The second kind of case is the case of discrete neural processing. There is reason to think that the neural mechanisms underpinning conscious perception are discrete (see, for example, VanRullen and Koch, 2003). This looks to be in tension with the second feature we noted earlier – that our awareness of things appears to be continuous. As in the case of colour phi, it might be tempting to think that this tells us that our impression of how things seem ‘from the inside’ is mistaken.

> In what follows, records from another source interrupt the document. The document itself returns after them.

Values estimated by a neural network for possibly hypothetical materials.

With ML-r2SCAN+rVV10 with HSE06 band edges, we obtain for V<sub>Rb</sub> in RbBa<sub>2</sub>AlTe<sub>4</sub> (Pnma) (growth conditions giving the lowest defect formation energy) (remark: further charges may be stable) a formation energy ΔE<sub>f</sub> with the Fermi level at the center of the bandgap of -0.08 eV.
Calculations on Y2ThS5 (Pnma) with ML-r2SCAN+rVV10 yield a bulk modulus B of 89 GPa.
Calculations on the (110) surface of Tb2W2O9 (P21/c) with ML-r2SCAN+U yield a surface energy γ of 0.88 J/m².
Calculations on a-Al<sub>0.62</sub>Hf<sub>0.23</sub>Si<sub>0.15</sub>O<sub>x</sub> with ML-r2SCAN+rVV10 (remark: a learned potential made the glass) yield a Young's modulus of elasticity of 139 GPa.
With ML-r2SCAN+U, we obtain for Ni3W2C2O16 (P1) an estimated energy gap of 1.95 eV.
With ML-r2SCAN+rVV10, we obtain for C<sub>14</sub>H<sub>10</sub>IN<sub>3</sub>O<sub>2</sub> (P-1) an enthalpy of formation of -0.02 eV per atom.
Calculations on Cmce KO(010) on Fm-3m Mg2Ge(110) with ML-r2SCAN+rVV10 with HSE06 band edges yield a valence band lineup (KO measured from Mg<sub>2</sub>Ge) of -2.44 eV.
With ML-r2SCAN with HSE06 band edges, we obtain for Al<sub>Sn</sub> in zinc tin trioxide (R3c) (remark: further charges may be stable) an acceptor ionization energy (0/1-) of 1.01 eV.
Calculations on a P4_2/nmc HfO2(100)/R-3m LiCoO2(0001) heterostructure with ML-r2SCAN+rVV10 with HSE06 band edges yield a valence band lineup (HfO<sub>2</sub> measured from LiCoO<sub>2</sub>) of -0.82 eV.
Calculations on CsGdTeSe (R3) with ML-r2SCAN+rVV10 yield a hole eff. mass of 0.81 m_e.
With an ML model of the study of a defect (r2SCAN, against HSE06's band edges), we obtain for Ca<sub>Ag</sub> in CuAgP<sub>4</sub> (P2<sub>1</sub>/c) (remark: further charges may be stable) a formation energy of the defect with the Fermi level at mid-gap, under growth conditions that favour it of 1.65 eV.
Calculations on the InGaP<sub>2</sub>(001) [P-4m2] [zincblende (100)]/ScAlN<sub>2</sub>(110) [Pmc2<sub>1</sub>] [wurtzite (10-10)] interface with ML-r2SCAN+rVV10 with HSE06 band edges yield a valence band lineup (InGaP<sub>2</sub> measured from ScAlN<sub>2</sub>) of 1.58 eV.
With ML-r2SCAN meta-GGA, we obtain for calcium titanium trioxide (I4/mcm) a static dielectric constant κ of 169.
With ML-r2SCAN+rVV10, we obtain for the (02-21) surface of yttrium trihydroxide (R-3) a VBM depth below vacuum of 5.93 eV.
Calculations on SrMgGe (C2/m) with ML-r2SCAN meta-GGA yield a static dielectric constant κ of 23.6.
With ML-r2SCAN+rVV10 with HSE06 band edges, we obtain for PdSb<sub>2</sub>(110) [Pa-3] on top of CdS(10-10) [P6<sub>3</sub>mc] (remark: this method failed a lab check) an E<sub>c</sub> − E<sub>F</sub> at the interface of 0.54 eV.
With ML-r2SCAN+rVV10, we obtain for a-AlMgHfO<sub>x</sub> (Al:Mg:Hf = 82:11:7) (remark: a learned potential made the glass) a Young's modulus of elasticity of 155 GPa.
With ML-r2SCANh, we obtain for Nb<sub>2</sub>MoPb<sub>3</sub>O<sub>8</sub> (P2<sub>1</sub>) an ε<sub>∞</sub> of 7.37.
Calculations on a neutral Mn vacancy in Mn8ON7 (Fm-3m) (Mn-rich) with ML-r2SCAN meta-GGA yield a defect formation energy of 1.69 eV.
With ML-r2SCAN on a learned potential's paths, we obtain for interstitial oxygen (O<sub>i</sub>) diffusion in KCe(SO<sub>4</sub>)<sub>2</sub> (P-1) (ion charge: -2, path: the easiest) a diffusion barrier of 0.76 eV.
Calculations on Ba<sub>3</sub>YZr<sub>2</sub>SbO<sub>2</sub> (Cm) with ML-r2SCAN+rVV10 yield a plasma energy of 1.83 eV.
With ML-r2SCAN+D4, we obtain for the (113) surface of Bi<sub>2</sub>OS<sub>2</sub> (P4/nmm) a VBM depth below vacuum of 5.05 eV.
With ML-r2SCAN+U, we obtain for neutral V<sub>As</sub> in Gd<sub>2</sub>AsO<sub>2</sub> (Cmce) (arsenic-rich environment) a defect formation energy of 1.35 eV.
With ML-r2SCAN meta-GGA, we obtain for Zr<sub>19</sub>Zn<sub>2</sub>N<sub>11</sub> (Fmmm) a plasma energy of 2.29 eV.
With ML-r2SCAN with HSE06 band edges, we obtain for Ni<sub>2</sub>Ge on a β-Ga<sub>2</sub>O<sub>3</sub>(001) substrate (remark: this method failed a lab check) an E<sub>c</sub> − E<sub>F</sub> at the interface of 0.97 eV.
Calculations on Ti<sub>3</sub>Pt<sub>5</sub> on a GaN(0001) substrate with ML-r2SCAN meta-GGA yield an interface energy of 1.45 J/m².
With ML-HSE06 hybrid DFT, we obtain for Si on Se's site in TmNaSe2 (P21/c) (remark: further charges may be stable; 4f levels left out) an acceptor ionization energy (0/1-) of 1.58 eV.
Calculations on Ba<sub>3</sub>Bi<sub>2</sub> (Pnma) with ML-r2SCAN+rVV10 (remark: without LO-TO splitting) yield a top zone-centre optical mode of 116 cm⁻¹.
Calculations on Sr vacancy in Sr7V4O17 (R-3m) (in the growth that favours it most) with ML-r2SCAN with HSE06 band edges (remark: further charges may be stable) yield a formation energy ΔE<sub>f</sub> with the Fermi level at the center of the bandgap of 1.02 eV.
With ML-r2SCAN meta-GGA, we obtain for TiTa<sub>14</sub>Re (Cmmm) an estimated energy gap of 0.00 eV.
Calculations on NiAl(110) bonded to NiGe(011) (MnP type) with ML-r2SCAN+rVV10 (remark: this method failed a lab check) yield a work of separation of 2.36 J/m².
Calculations on the (102) surface of Zn3BeTe4 (I-42m) (from the bulk band edges) with ML-HSE06 hybrid DFT yield a VBM depth below vacuum of 5.63 eV.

However, when we consider how things really strike us phenomenologically, it becomes clear that there is an alternative way to reconcile these apparently contradictory results. We can begin by noting that when we introspect, it isn’t possible for us to focus our attention upon conscious experience without focussing upon a temporally extended portion of experience – there is always a minimal interval upon which we are able to focus.

The claims that experience seems to unfold in step with its objects and seems continuous apply to these temporally extended portions of experience that we are able to focus upon when we introspect. If this is right, then we have a different way of thinking about the colour phi case. 

On this approach, over an interval, we have an experience of apparent motion that unfolds over the time it takes the two dots to flash. The phenomenology is, however, neutral about what occurs over the sub-intervals of this experience.

The claim that this experience unfolds over an extended interval of time isn’t inconsistent with what goes on in the colour phi case. The apparent inconsistency only arises if we think that the claim that experience seems to unfold in step with its object applies to all of the sub-intervals of this experience, no matter how short (for development and discussion of this point, see Hoerl (2013), Phillips (2014), and Rashbrook (2013a)).

Likewise, in the case of discrete neural processing, in order for the case to generate a clash with how experience appears ‘from the inside’, our characterisation of how consciousness seems must apply not only to some temporally extended potions of consciousness, but to all of them, no matter how brief. Again, we might question whether this is really how things seem.

While experience doesn’t seem to be fragmented into discrete episodes, this certainly doesn’t mean that it seems to fill every interval for which we are conscious, no matter how brief (for discussion, see Rashbrook, 2013b). As in the case of the colour phi, perhaps our characterisation of how things seem applies only to temporally extended portions of experience – so the deliverances of introspection are simply neutral about whether conscious experience fills every instant of the interval it occupies.

There is more than one way, then, to reconcile the psychological and the phenomenological strategies of enquiring about conscious experience. Rather than taking non-phenomenological investigation to reveal the phenomenology to be misleading, perhaps we should take it as an invitation to think more carefully about how things seem ‘from the inside’.

References

Hoerl, Christoph. 2013. ‘A Succession of Feelings, in and of Itself, is Not a Feeling of Succession’. Mind 122:373–417.

Phillips, Ian. 2014. The Temporal Structure of Experience. In Subjective Time: The Philosophy, Psychology, and Neurscience of Temporality, ed. Dan Lloyd and Valtteri Arstila, 139–159. MIT.

Rashbrook, Oliver. 2013a. An Appearance of Succession Requires a Succession of Appearances. Philosophy and Phenomenological Research 87:584–610.

Rashbrook, Oliver. 2013b. The continuity of consciousness. European Journal of Philosophy 21:611–640.

VanRullen, Rufin. and Koch, Christoph. 2003. Is perception discrete or continuous? Trends in Cognitive Sciences 7:207–13.